> [ABOUT THIS TASK]:
Check each statement against the message below about switching to C++ by default in 4.8. For each one, answer yes or no and quote the exact words that decide it.
1. C function call syntax lets you read a chain of attributes in a linear way.
2. In GCC, timevar operations have to occur in pairs.
3. The function names that have to be invented for each type in C are shorter.

Re: Switching to C++ by default in 4.8

Chiheng Xu Thu, 12 Apr 2012 02:28:35 -0700

On Wed, Apr 11, 2012 at 10:24 AM, Lawrence Crowl <cr...@google.com> wrote:
> On 4/10/12, Jakub Jelinek <ja...@redhat.com> wrote:
>> That when stepping through code in the debugger you keep
>> enterring/exiting these one liner inlines, most of them really
>> should be at least by default considered just as normal statements
>> (e.g. glibc heavily uses artificial attribute for those, still
>> gdb doesn't hide those by default).
>
> You do want to step into those inline functions, except when you do.
> In the short term, we can make the debugger behave as though they did
> not exist.  In the longer term, we really want debugging tools that
> help C++ programmers.  One way to get there is to use C++ ourselves.
>
>> > The above is just quickly cooked up examples. A carefully
>> > designed C++ based API can be self documenting and make the
>> > client code very readable. It is hard to believe that there is
>> > no room for improvement in GCC.
>>
>> Do you have examples?  E.g. I haven't touched gold, because,
>> while it is a new C++ codebase, looks completely unreadable to
>> me, similarly libdw C++ stuff.  A carefully designed C based API
>> can be self documenting and make the code very readable as well,
>> often more so.
>
> If you just look at any decently sized code base, it'll look pretty
> much unreadable.  The question is how quickly can someone who learns
> the base vocabulary can produce reasonable modifications.
>
> There are many places where C++ can help substantially.  For example:
>
> () The C++ postfix member function call syntax means that following
> a chain of attributes is a linear read of the expression.  With C
> function call syntax, you need to read the expression inside out.
>
> () C++ has both overloaded functions and member functions, so you can
> use the same verb to talk about several different kinds of objects.
> With C function names, we have to invent a new function name for
> each type.  Such names are longer and burden both the author and
> the reader of the code.
>
> () Standard C++ idioms enable mashing program components with ease.
> The C++ standard library is based on mixing and matching algorithms
> and data structures, via the common idiom of iterators.
>
> () The overloadable operator new means that memory can be
> _implicitly_ allocated in the right place.
>
> () Constructors and destructors reduce the number of places in the
> code where you need to do explicit memory management. Without garbage
> collection, leaks are less frequent.  With garbage collection, you
> have much less active garbage, and can run longer between collection
> runs.  Indeed, a conservative collector would be sufficient.
>
> () Constructors and destructors also neatly handle actions that
> must occur in pairs.  The classic example is mutex lock and unlock.
> Within GCC, timevar operations need to happen in pairs.
>
> () Class hierarchies (even without virtual functions) can directly
> represent type relationships, which means that a debugger dump of
> a C++ type has little unnecessary information, as opposed to the
> present union of structs approach with GCC trees.

> [SOURCE MATERIAL]:
Computed values

KCu₄S₃ in #123 ((001) biaxial strain, ε = +2%) was studied in r2SCAN, where its density of states within about 0.2 eV of the Fermi level equals 0.500 states/eV per atom.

> [WRITTEN SOLUTION]:
1. No: "you need to read the expression inside out"
2. Yes: "Within GCC, timevar operations need to happen in pairs."
3. No: "Such names are longer"